**Tasks to carry out:**
1. Does each statement agree with the task scheduler text below? Answer yes or no and quote the words that decide it.
(a) A message queue takes care of dependency graphs as well as task delivery.
(b) The coordinator node uses heartbeats to monitor the health of workers.
(c) Full consensus with Raft or Paxos is cheap.
2. Answer these questions from the task scheduler text, marking each answer with its letter.
(a) In what year did Hadoop open-source MapReduce concepts?
(b) Which functional requirement has the priority "Could"?
(c) What is the target time for detecting a failed worker and rescheduling?

**Text:**
╭──
1990s: First distributed job schedulers (Condor, PBS) for HPC clusters 2004: MapReduce paper from Google defines modern distributed batch processing 2006: Hadoop open-sources MapReduce concepts 2010s: Container orchestration (Kubernetes) and workflow systems (Airflow) 2020s: Serverless task execution, edge computing coordination

Common Misconceptions

Misconception 1: “Just use a message queue” Reality: A message queue handles task delivery but not dependency graphs, result aggregation, failure recovery, or scheduling decisions. You need orchestration logic on top.

Misconception 2: “Distributed = just more threads” Reality: Network failures, partial failures, and ordering problems make distributed systems fundamentally different from concurrent programs.

Misconception 3: “Consensus is required for everything” Reality: Full consensus (Raft/Paxos) is expensive. Many systems use weaker consistency with application-level conflict resolution.

Misconception 4: “Retries solve all failures” Reality: Idempotency, exactly-once semantics, and side-effect management are hard problems that retries alone don’t solve.

Project Specification

What You Will Build

A distributed task scheduler with the following components:

Coordinator Node (dtask coordinator)
- Accepts task/job submissions via gRPC
- Manages task state machine and dependency graph
- Schedules tasks to workers based on capacity
- Tracks worker health via heartbeats
- Handles failure recovery and retries
- Aggregates results
Worker Node (dtask worker)
- Registers with coordinator on startup
- Runs local thread pool (from Project 3)
- Executes assigned tasks
- Reports completion, failure, and progress
- Sends heartbeats to coordinator
Client CLI (dtask submit, dtask status)
- Submits jobs with task definitions and dependencies
- Queries job/task status
- Retrieves results

Functional Requirements

ID	Requirement	Priority
FR1	Submit jobs with multiple tasks and dependencies	Must
FR2	Execute tasks on workers with available capacity	Must
FR3	Track task state transitions correctly	Must
FR4	Handle worker crashes with task reassignment	Must
FR5	Respect task dependencies (DAG execution)	Must
FR6	Aggregate results from completed tasks	Must
FR7	Support task timeouts with configurable limits	Must
FR8	Retry failed tasks with configurable retry count	Must
FR9	Work stealing across workers (optional)	Should
FR10	Support task priorities	Should
FR11	Support task cancellation	Should
FR12	Graceful coordinator failover (bonus)	Could

Non-Functional Requirements

Metric	Target	Description
Task Throughput	> 10,000/sec	Tasks scheduled per second
Task Latency (P50)	< 10ms	Time from ready to running
Task Latency (P99)	< 100ms	99th percentile scheduling latency
Worker Recovery	< 5s	Time to detect failed worker and reschedule
Coordinator Recovery	< 30s	Time to recover coordinator state (bonus)
╰──
**Data for analysis:**
╭──
Within ML-r²SCAN, Sr5Pt9P7 (P-6) is found to have a bulk modulus of 119 GPa.
SrPdGa2Al (P3m1) was studied in ML-r²SCAN, where its bulk modulus equals 68 GPa.
Within ML-r²SCAN, BaPd2GaIn (P4/nmm) is found to have a bulk modulus of 70 GPa.
Within ML-r²SCAN, NbPdGe2 (P4/nmm) is found to have a bulk modulus of 158 GPa.
AgNi2GaF8 (Cmmm) was studied in ML-r2SCAN+U, where its bulk modulus equals 97 GPa.
RaSn4Te5 (I4/mmm) was studied in ML-r2SCAN+rVV10, where its bulk modulus equals 41 GPa.
AgGe2VS4 (P-42m) was studied in ML-r²SCAN, where its bulk modulus equals 38 GPa.
Sc8PdAg2 (C2/m) was studied in ML-r²SCAN, where its bulk modulus equals 74 GPa.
Estimates, from a fitted model

For each compound: ML-estimated lattice constant c [ångströms]; ML-estimated volume per atom [Å³/atom]; ML-estimated Young's modulus [GPa]; ML-estimated bulk modulus B [GPa]; ML-estimated formation enthalpy per atom [eV per atom]
hexagonal Ce$_{0.948}$Ga$_{0.954}$Si$_{0.3294}$Pb$_{0.7686}$ (P6$_{2}$22, hexagonal) 11.48 25 90 67 -0.62
hexagonal LaSnGe (P-62m, hexagonal) 8.61 26 90 63 -0.73
LaInCl (P-62m) 8.43 28 57 49.7 -1.62
tetragonal Rb$_{2}$SnHgSe$_{4}$ (I-42m, tetragonal) 7.21 30 27 19.2 -0.83
tetragonal Nd$_{0.06}$Zr$_{1.94}$Sb (I4/mmm, tetragonal) 9.59 23 130 103 -0.80
rhombohedral RbYO$_{2}$ (R-3m, rhombohedral) 20.54 16.9 130 86 -3.04
Li8SbSi2 (R-3m) 14.45 16.5 69 31.4 -0.40
tetragonal CoSbSeO (P4/nmm, tetragonal) 11.11 18.2 72 54 -0.75
tetragonal Ca$_{2}$Cu$_{3}$Br$_{2}$O$_{4}$ (I4/mmm, tetragonal) 12.57 16.9 68 47.4 -1.73
tetragonal Zn$_{0.58}$Ni$_{0.44}$Pt$_{0.9408}$Rh$_{0.0392}$ (P4/mmm, tetragonal) 7.27 13.8 190 207 -0.37
tetragonal Rb$_{3}$PdF$_{7}$ (P4/mbm, tetragonal) 6.26 17.9 33 28.5 -2.39
NbWO (P63/mmc) 7.85 13.1 330 278 -1.22
hexagonal Cr$_{5}$Mg$_{3}$Zr$_{4}$ (P6$_{3}$/mmc, hexagonal) 8.76 18.3 100 86 -0.03
hexagonal AlAgGe (P-62m, hexagonal) 4.589 17.9 100 87 -0.07
rhombohedral O$_{4}$N (R-3m, rhombohedral) 10.00 13.7 15 8.8 0.01
hexagonal K$_{12}$Dy$_{2}$P$_{7}$ (P-6, hexagonal) 9.86 32 28 24.2 -0.68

# Values estimated by a neural network (not simulated directly)

Q: What does ML-DFT-r2SCAN give for Sn₅Cu₁₄In₃Ca (Pm)?
A: The minimum unscreened plasma frequency is 3.94 eV.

Neural-network predictions.

Q: What does ML-r²SCAN give for HfTi2Si12Mo5Pd in Cmmm?
A: The Drude plasma frequency is 2.46 eV.

Q: What does ML-r²SCAN, from the Fermi surface give for Ni4Zn3Sn intermetallic in C2/m, no. 12?
A: The mean plasma frequency is 5.78 eV.

Task: estimate the ML-r²SCAN result for YZrNi4Ir2 in Immm.
Answer: Drude plasma frequency 3.37 eV

Task: estimate the ML-r²SCAN result for YAu4Pd15 intermetallic in P4/mmm, no. 123.
Answer: Drude plasma frequency 4.26 eV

# Properties predicted by machine learning for real and hypothetical materials

With ML-DFT (r2SCAN), we obtain for Bi2OF4 in C2/c a transverse sound speed of 1.91 km/s. Calculations on NbTi4Mn5 in P4/mmm with ML-DFT (r2SCAN) yield a transverse sound speed of 3.14 km/s. Calculations on Ba2SeF2 in Ibam with ML-DFT (r2SCAN) yield a transverse sound speed of 1.91 km/s. Calculations on CaLaBaIn in F-43m with ML-DFT (r2SCAN) yield a transverse sound speed of 1.83 km/s. With ML-r²SCAN+U, we obtain for Ba2YCu4Re3Pt8 in C2/m a transverse sound speed of 1.94 km/s. With ML-DFT (r2SCAN), we obtain for the lanthanum titanium nitride La2TiN2 in C2/m a transverse sound speed of 2.95 km/s. Calculations on the Sc-Rh-Mg compound ScRh3Mg4 in P63/m with ML-DFT (r2SCAN) yield a transverse sound speed of 2.64 km/s. With ML-DFT (r2SCAN), we obtain for SrS2Ga2Zn2 in Immm a transverse sound speed of 2.43 km/s.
╰──
**Task-by-task solutions:**
1.
(a) No: "A message queue handles task delivery but not dependency graphs".
(b) Yes: "Tracks worker health via heartbeats".
(c) No: "Full consensus (Raft/Paxos) is expensive".

2.
(a) 2006.
(b) FR12, graceful coordinator failover (bonus).
(c) Under 5 seconds.